From here it should become apparent the need to divorce the definition of music from subjective, social considerations: our preferences and experiences are so diverse that no single subjective definition could fully encapsulate all instances of music. And if the subjective definition were generalized and broadened to include or reflect the preferences of every single person, it would then be broad enough to include or reflect non-musical things too. Having a subjective definition is how we end up with dolphins in our tuna net—mostly tuna, sure—but mostly isn’t good enough for a definition. We want our tuna cans to qualify for the ‘dolphin safe’ badge on the label, and that means tuna only.

2. Author’s Anecdote #1

Music Theory, Musicianship, and Music Careers

In my first semester of college, one of the electives I took was a course on music recording technology. Of the twenty or so students in the class, only one other student aside from me completed the music theory/aural skills course sequence.1 The rest were aspiring rappers and rockers who wanted to learn the technology they needed to make their beats and record their hooks and licks without having to learn the language of music, which would have showed them how to assess whether or not their licks, hooks, and chord progressions were any good.

One kid in particular bragged about how he purposefully abstained from learning music theory because he didn’t want it to ruin music for him, for music to lose its magic. And I’ve heard similar sentiments from other people as well. After several years of reflecting on the importance of learning music theory for one’s career as a musician, I developed the following philosophy: Studying music doesn’t take away its magic; it turns you into a magician. This philosophy also applies to non-musicians too: the more a listener learns about music, the more intimate will be his/her experience with it.

My music professors made sure to emphasize that nearly all professional, working musicians did more than one “thing,” by which meant revenue-generating music-related activities. In other words, most professional musicians earn a living not just performing music in professional ensembles, but also teaching lessons and classes, composing or arranging music, and, less commonly, writing about music. This book is part of my attempt to carve out a career as a musician.

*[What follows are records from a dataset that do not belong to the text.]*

Q: What does r2SCAN-D4/SMD//B3LYP-D4 give for Hf–O bond cleavage in Hf(OH)3-OHf(OH)3 (a cluster model of HfO2) by H2PO4⁻ in aqueous solution (3 further explicit waters, etchant at 1 mol/L, a path on which the metal first binds the new group) (remark: this method missed its lab check; in ωB97M-V/SMD it lies below a neighboring minimum, so is no barrier from that side; includes the metal's uptake of water; the metal may hold too few waters; forms with a further bridge, which can be much lower, were left out)?
A: The G(TS1) − G(separated reactants) for Hf–O formation at 25 °C is -68.3 kJ/mol and the relative Gibbs energy of TS2 (hydrogen transfer, 25 °C, separated reactants as zero) is -85.8 kJ/mol.

Task: estimate the scalar-relativistic r2SCAN result for a pair of neutral Rh and Ir atoms in vacuum (lowest electronic state found, positive if the Ir end is positive).
Answer: electric dipole moment at an internuclear distance of 0.9 Å -1.05 D, electric dipole moment at an internuclear distance of 1 Å -1.09 D, electric dipole moment at an internuclear distance of 1.1 Å -0.58 D, electric dipole moment at an internuclear distance of 1.2 Å -0.26 D, electric dipole moment at an internuclear distance of 1.3 Å 2.09 D and electric dipole moment at an internuclear distance of 1.4 Å 2.17 D

Q: What does rev-vdW-DF2 give for cyclo[C(CH2)CCCHCH] adsorbed on Sc/Si-terminated ScSi(010) (axes c < a < b)?
A: The nearest-neighbour C_ads–Sc_surf distance is 2.32 Å, the nearest-neighbour C_ads–Si_surf distance is 1.94 Å and the r_max(C–C), adsorbate-internal bonds is 1.47 Å.

Q: What does a mean-field microkinetic model on optB88-vdW//rev-vdW-DF2 (worse than guessing on published processes) give for thermal ALD of MoSi2 on Si-terminated tetragonal MoSi2(112) from MoBr4, then Si3H8 (doses: 10 Pa for 2 s then 100 Pa for 10 s, with 5 s purges) (remark: this model missed its lab check; growth from the precursor alone may be false; some by-products' volatility is assumed; saturation is unsure, as dense layers rebuild the surface; a dose's limit may be the assumed depth at some temperatures)?
A: The lower bound of the atomic layer deposition temperature window, scanned over 50–400 °C is 250 °C and the upper bound of the ALD temperature window, 50–400 °C scan is 400 °C.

1These courses are the fundamental courses for becoming a professional musician. They teach the language of music, and at some schools, aural skills courses are called ‘musicianship’ courses. Music theory and musicianship can be thought of as opposite skills. Whereas music theory teaches students how to hear (in their heads) and understand written music without it actually being played, musicianship teaches them how to transcribe and understand music they hear (from a live or recorded source), though these are overly simplistic definitions.

Sometimes when professional musicians use the term musicianship, they are not referring broadly to a quality possessed by anyone playing an instrument or singing, but to the specific set of skills developed in a musicianship class: interval recognition (e.g. perfect fifth, major sixth, etc.), chord quality recognition (mostly triads and seventh chords), and chord function recognition (with respect to the key/scale of the music, which note is the root, and how is that chord used?). The music profession recognizes these skills as basic and fundamental, so even if someone becomes a financially successful music performer (e.g. rockstar, singer-songwriter, rapper) despite not having developed these skills, s/he will not be recognized by the profession as a strong musician. For more on the ‘Rockstar Myth,’ see Chapters 8 and 9.